Darin Perusich wrote:
i'll give these a try but i'm not performing a cut and paste,
i'm just
delete a region of text.
Yep; that comes under "cut" (or "kill", in Emacs terminology).
Most of XEmacs' "deletion" operations (e.g. C-w, C-k) save the deleted
text on the kill-ring (similar to a clipboard, but it keeps a history
of previous values, not just the last value).
The default setting of the interprogram-* variables has the effect of
synchronising the kill-ring with the clipboard. Whenever you add
something to the kill ring (which is usually whenever you delete
anything more than a single character), it also gets stored on the
clipboard. Whenever you paste something, anything that is on the
clipboard gets pasted before what is on the kill-ring.
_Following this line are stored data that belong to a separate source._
# Simulated properties of Y2Ti3Pb3H30, polymorph S15

The nominal charges in Y2Ti3Pb3H30 are Y +3, Ti +4, Pb +4 and H -1. A structure search gave the polymorphs and their orderings their names. “The learned potential” is the interatomic potential of that search. PET-MAD and PET-OMat are open learned potentials, and are named wherever they're used. Our DFT code, like VASP, is a plane-wave DFT code. These logs supplement a report on the compound, whose other calculations supply the inputs that aren't derived here.

S15, an ordered state, as relaxed in r²SCAN+rVV10 with no U, in fractional coordinates:
P1; a 3.292, b 3.368, c 40.214, α 87.9, β 89.4, γ 90.0
Y 0.368 0.118 0.833
Y 0.860 0.586 0.907
Ti 0.379 0.017 0.066
Ti 0.358 0.061 0.966
Ti 0.867 0.539 0.016
H 0.319 0.896 0.455
H 0.278 0.862 0.562
H 0.801 0.387 0.494
H 0.432 0.811 0.440
H 0.872 0.244 0.619
H 0.759 0.351 0.606
H 0.369 0.527 0.044
H 0.368 0.550 0.991
H 0.361 0.084 0.913
H 0.864 0.102 0.872
H 0.364 0.602 0.870
H 0.870 0.619 0.833
H 0.858 0.050 0.991
H 0.875 0.028 0.041
H 0.357 0.571 0.943
H 0.859 0.071 0.943
H 0.939 0.332 0.403
H 0.909 0.282 0.508
H 0.360 0.728 0.664
H 0.251 0.816 0.678
H 0.256 0.641 0.786
H 0.756 0.288 0.720
H 0.395 0.767 0.549
H 0.443 0.867 0.336
H 0.872 0.133 0.799
H 0.873 0.008 0.088
H 0.489 0.643 0.786
H 0.821 0.216 0.737
H 0.359 0.922 0.353
H 0.839 0.418 0.388
Pb 0.024 0.491 0.127
Pb 0.952 0.431 0.263
Pb 0.464 0.958 0.202
Y has 12 or 14 H at 2.14–2.56 Å; Ti has 6 to 9 H at 1.86–2.14 Å; Pb has 0 or 2 H at 2.36 Å; H–H contacts of 0.74–0.77 Å.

This is fine on Windows, and isn't too bad on a typical Linux desktop
system where the X server is running on the same system as the
applications. But if you are using X over a network, or if there are
any problems with clipboard handling (Motif bugs, broken clipboard
managers), it's a bad idea.
Clipboard problems when killing text can be eliminated by setting
interprogram-cut-function to nil, so that kill operations don't update
the clipboard. But if you do that, you'll also need to set
interprogram-paste-function to nil, otherwise you'll end up pasting
whatever happens to be on the clipboard rather than the last thing you
killed (which isn't getting stored on the clipboard any more).